Remember the propose of the Tariff will be to protect the NON-oil parts of the Economy. Global companies are truly global but they also work around local laws all the time. You will be surprised at what is produce where to satisfy local requirements and if the supplier do not, a local supplier will fill in for that local supplies can rely on higher prices do to the protection of the Tariff.
As to your third argument, the answer is simple, the Tariff itself AND the profits one makes by not having to pay the Tariff because you are producing locally. Your argument is a variation of the Chicken and Egg debate i.e. which comes first?? The answer is one leads to the other thus both come first and both comes last. From the Egg comes the Chicken, from the Chicken the Egg,
The same with where will the money come from. As to local non-oil economy booms, it will lead to more expansion of the non-oil economy, which in turn produce more profits, which in turn expand the internal non-oil economy. Profits lead to more profits. The problem with oil, is the rest of the Economy ends up losing money and losing money leads to more losing money and pretty soon you are like West Virginia in the middle of a coal slump.
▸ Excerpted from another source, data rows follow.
Simulation summary

crystal	space group	system	theory	remark	result	experimental value
rhombohedral CdZn3Se2Te2	#160	-	PBEsol	-	average volume per atom 26.5 A^3/atom	-
monoclinic LaScTa2O8	#5	-	MACE-MPA-0 (machine-learned potential)	-	formation energy from the elements -3.32 eV atom⁻¹	-
trigonal Cs3NaMoWO8	#156	-	WC	doubtful: it includes the strain energy of another functional's geometry	formation energy from the elements -2.18 eV atom⁻¹	-
tetragonal FeRhSi2	#123	on the lattice of FeCoSi2	MACE-MPA-0 (machine-learned potential)	without LO-TO splitting	top zone-centre optical mode 502 cm-1	-
tetragonal Mg2HgZnTe4	#115	-	PET-MAD-S 1.6 (machine-learned potential)	-	average volume per atom 32.8 A^3/atom	-
trigonal BaAl2Si2	#164	-	r2SCAN	-	formation energy from the elements -0.34 eV atom⁻¹	-
CsN3	P4/mmm	-	HSE06	-	theoretical bandgap energy 4.93 eV	-
tetragonal Zr2GeAsTe2	#115	-	r2SCAN+D3(BJ)	without LO-TO splitting	top zone-centre optical mode 239 cm-1	-
rhombohedral Ba2AgP	#166	-	r2SCAN	-	theoretical direct band gap 1.002 eV	-
cubic Mg6Al2N	#225	on the lattice of Mg6In2N	r2SCAN	-	average nearest-neighbor distance 2.370 angstrom; mean distance between the aluminum site and the 12 closest atoms 3.124 angstrom	-
hexagonal tungsten mononitride	#186	-	r2SCAN	-	lowest ω_opt(Γ) (< 0 if imaginary) -56.60 cm-1	-
tetragonal Sr2ScO3H	#107	-	TASK	-	mh* (harmonic average over directions) 1.686 m0	-
trigonal CrHfAs2	#164	+1% biaxial strain in the (0001) plane	r2SCAN	-	ε⊥ (normal to the (0001) plane) -0.754 %	-
rhombohedral BAlN2	#160	-	PET-OMAD-S (machine-learned potential)	without LO-TO splitting	top zone-centre optical mode 1150 cm-1	-
hexagonal MgTiAu2	#194	on the lattice of MgScAu2	v2-sregTM	-	D(E) averaged from about 0.2 eV below to about 0.2 eV above EF 0.742 states/eV per atom	-
tetragonal LiMg2GaS4	#121	-	PBEsol	-	ε(0) 7.2	-
trigonal Cd2HgZnS4	#156	-	AM05	-	average volume per atom 24.1 A^3/atom	-
Mn3ZnC	Pm-3m	+2.4% biaxial strain in the (110) plane	r2SCAN	-	average volume per atom 12.9 A^3/atom	-
Co4Ga3Ge	P4/mmm	+1% uniaxial strain along [110], other dimensions held	HSE12s	-	D(E) averaged from about 0.2 eV below to about 0.2 eV above EF 0.343 states/eV per atom; spin polarization near the Fermi level -38.70 %; largest on-site spin moment 2.010 μ_B; strain energy per atom 0.056 meV atom⁻¹; axial stress under uniaxial loading (tensile positive) 0.727 GPa	-
cubic Al2ScZn	#216	-	PET-OMat-S (machine-learned potential)	-	average volume per atom 17.4 A^3/atom	-
tetragonal Zr2N	#136	-	SG4	-	theoretical bandgap energy 0.00 eV	-
tetragonal WAu2Ag	#123	-	vdW-DF3-opt1	-	average volume per atom 16.6 A^3/atom	-
RhPdAs	P4/nmm	-	r2SCAN	-	average volume per atom 15.5 A^3/atom	-
L12 Ni3Co	#221	+1.6% biaxial strain in the (001) plane	PBEsol	-	total magnetic moment per atom 0.91 μB/atom	unstrained Co0.25Ni0.75 (alloy, fcc, Fm-3m): saturation moment per atom 0.876 μB (298 K)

On the other hand if the Government protects local industry by use of a Tariff, profits will lead expansion, which leads to profits, which leads to expansion.
You have to accept the unpleasant fact that oil has a tendency to kill off the non-oil economy in region (just like coal did so in the late 1800s and while into the 1900s and to a degree today in the coal mining areas of the US). You have to protect the non-energy related parts of the economy from the negative effects of the energy producing parts. Regulation including Tariffs are one way to protect the non-energy parts of the economy, and that has to be done unless you economy is so large that energy production and exportation is a minor part of your economy (as is the case in the US).
One of the advantages of a Tariff is you can still import any item you want, but the price is high. Thus if you really need it, you will pay for it.